Text shown: Begin

Yes, a (labeled) tree on n vertices can be represented with O(n log n) bits, and this is optimal by Cayley's formula: http://en.wikipedia.org/wiki/Cayley%27s_formula So you're right in pointing out you need more than n bits overall. (But notice that any bound that is polynomial in n log n, or in n^10 for that matter, is also polynomial in n).
No, it is not necessary (nor does it make much sense) in order to prove that a certain problem is NPcomplete to show that there is no smaller representation. Input representation is in fact part of the problem definition. A problem can become significantly easier or harder if instances are encoded in a different way. For a trivial example, notice that if your instances to SAT are formulas padded with 2^n garbage bits, then you obviously can solve this "variant" of SAT in polynomial time.
The reason why this is often glossed over is that usually all "reasonable" representations are polynomially related in size (and moreover you can turn one into another in polynomial time), and it doesn't matter which one you use as long as you don't try to "cheat" (e.g. by including in the encoding data that is hard to compute from the original representation, or making it significantly longer).
As for good books, the best one on complexity is in my opinion Arora and Barak's book, you can find a draft online at http://www.cs.princeton.edu/theory/complexity/ I'm not sure if it is the most suitable for beginners (it covers a huge amount of material), but you may be interested in having a look at the first few chapters.

Text shown: End

=== Action item ===
Check each statement below against the forum answer on input representation and NP-completeness. For each one, please write yes if it agrees with that answer or no if it does not, and quote the words that decide it.
1. Proving a problem NP-complete requires showing that no smaller representation exists.
2. A labeled tree on n vertices can be represented with O(n log n) bits.
3. The book by Arora and Barak covers only a small amount of material.

Study material: Begin

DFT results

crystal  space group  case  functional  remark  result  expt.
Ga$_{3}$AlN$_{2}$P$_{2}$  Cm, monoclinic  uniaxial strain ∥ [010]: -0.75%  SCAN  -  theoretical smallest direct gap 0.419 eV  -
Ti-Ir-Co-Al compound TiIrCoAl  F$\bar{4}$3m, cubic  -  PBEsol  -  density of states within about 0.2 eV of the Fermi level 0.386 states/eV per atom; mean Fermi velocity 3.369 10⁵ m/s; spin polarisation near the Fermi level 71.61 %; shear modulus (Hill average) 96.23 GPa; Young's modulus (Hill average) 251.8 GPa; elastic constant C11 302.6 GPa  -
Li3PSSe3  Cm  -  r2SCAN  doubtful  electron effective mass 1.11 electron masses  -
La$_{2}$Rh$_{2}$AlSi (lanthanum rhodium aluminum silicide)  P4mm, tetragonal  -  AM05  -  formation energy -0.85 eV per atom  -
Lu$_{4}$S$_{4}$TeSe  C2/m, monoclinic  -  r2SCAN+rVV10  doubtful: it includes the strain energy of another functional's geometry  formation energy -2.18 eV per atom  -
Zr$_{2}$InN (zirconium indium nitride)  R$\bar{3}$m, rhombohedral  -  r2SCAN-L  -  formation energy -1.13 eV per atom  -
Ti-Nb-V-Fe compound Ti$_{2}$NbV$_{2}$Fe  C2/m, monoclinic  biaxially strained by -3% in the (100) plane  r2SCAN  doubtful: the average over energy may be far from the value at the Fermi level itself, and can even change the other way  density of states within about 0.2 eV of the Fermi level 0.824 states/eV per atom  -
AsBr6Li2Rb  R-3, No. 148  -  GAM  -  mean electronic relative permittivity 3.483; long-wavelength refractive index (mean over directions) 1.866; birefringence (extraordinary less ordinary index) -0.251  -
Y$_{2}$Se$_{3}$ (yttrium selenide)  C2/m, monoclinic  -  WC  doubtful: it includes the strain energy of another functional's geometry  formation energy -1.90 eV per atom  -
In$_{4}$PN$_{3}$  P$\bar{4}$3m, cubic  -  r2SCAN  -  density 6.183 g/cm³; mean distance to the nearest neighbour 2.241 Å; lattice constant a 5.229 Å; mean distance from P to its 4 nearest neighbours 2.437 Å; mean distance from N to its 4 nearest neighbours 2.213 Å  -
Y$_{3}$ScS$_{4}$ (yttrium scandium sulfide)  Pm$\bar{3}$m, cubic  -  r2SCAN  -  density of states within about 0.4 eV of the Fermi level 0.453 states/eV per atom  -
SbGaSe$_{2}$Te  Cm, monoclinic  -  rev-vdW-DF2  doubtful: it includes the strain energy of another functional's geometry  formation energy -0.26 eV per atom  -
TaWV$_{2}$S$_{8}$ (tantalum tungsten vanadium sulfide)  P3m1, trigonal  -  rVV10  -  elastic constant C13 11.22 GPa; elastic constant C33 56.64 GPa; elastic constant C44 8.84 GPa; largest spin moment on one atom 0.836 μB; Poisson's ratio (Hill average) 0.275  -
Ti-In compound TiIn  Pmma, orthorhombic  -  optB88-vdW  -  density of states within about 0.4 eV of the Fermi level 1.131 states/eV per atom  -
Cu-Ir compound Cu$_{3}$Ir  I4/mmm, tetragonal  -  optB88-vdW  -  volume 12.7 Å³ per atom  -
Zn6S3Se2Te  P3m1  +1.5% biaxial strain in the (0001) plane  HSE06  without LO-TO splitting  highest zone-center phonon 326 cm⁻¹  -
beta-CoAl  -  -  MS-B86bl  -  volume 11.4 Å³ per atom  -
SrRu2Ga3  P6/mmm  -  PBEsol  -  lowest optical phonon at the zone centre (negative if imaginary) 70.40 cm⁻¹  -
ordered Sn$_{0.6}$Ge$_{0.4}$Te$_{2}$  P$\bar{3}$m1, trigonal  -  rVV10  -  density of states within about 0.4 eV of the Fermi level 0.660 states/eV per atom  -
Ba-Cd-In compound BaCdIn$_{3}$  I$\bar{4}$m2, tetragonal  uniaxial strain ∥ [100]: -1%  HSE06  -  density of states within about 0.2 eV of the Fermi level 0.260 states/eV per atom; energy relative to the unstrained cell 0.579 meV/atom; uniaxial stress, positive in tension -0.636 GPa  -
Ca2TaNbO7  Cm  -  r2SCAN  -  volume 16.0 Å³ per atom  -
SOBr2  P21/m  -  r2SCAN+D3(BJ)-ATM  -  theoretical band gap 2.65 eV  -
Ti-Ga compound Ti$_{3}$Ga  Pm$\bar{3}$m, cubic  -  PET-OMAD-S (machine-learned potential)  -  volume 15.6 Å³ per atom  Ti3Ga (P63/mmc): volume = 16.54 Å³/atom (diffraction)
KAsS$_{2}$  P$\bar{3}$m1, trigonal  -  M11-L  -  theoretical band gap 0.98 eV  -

Study material: End

=== Response to this exercise ===
1. No: "it is not necessary (nor does it make much sense) in order to prove that a certain problem is NPcomplete to show that there is no smaller representation"
2. Yes: "a (labeled) tree on n vertices can be represented with O(n log n) bits"
3. No: "it covers a huge amount of material"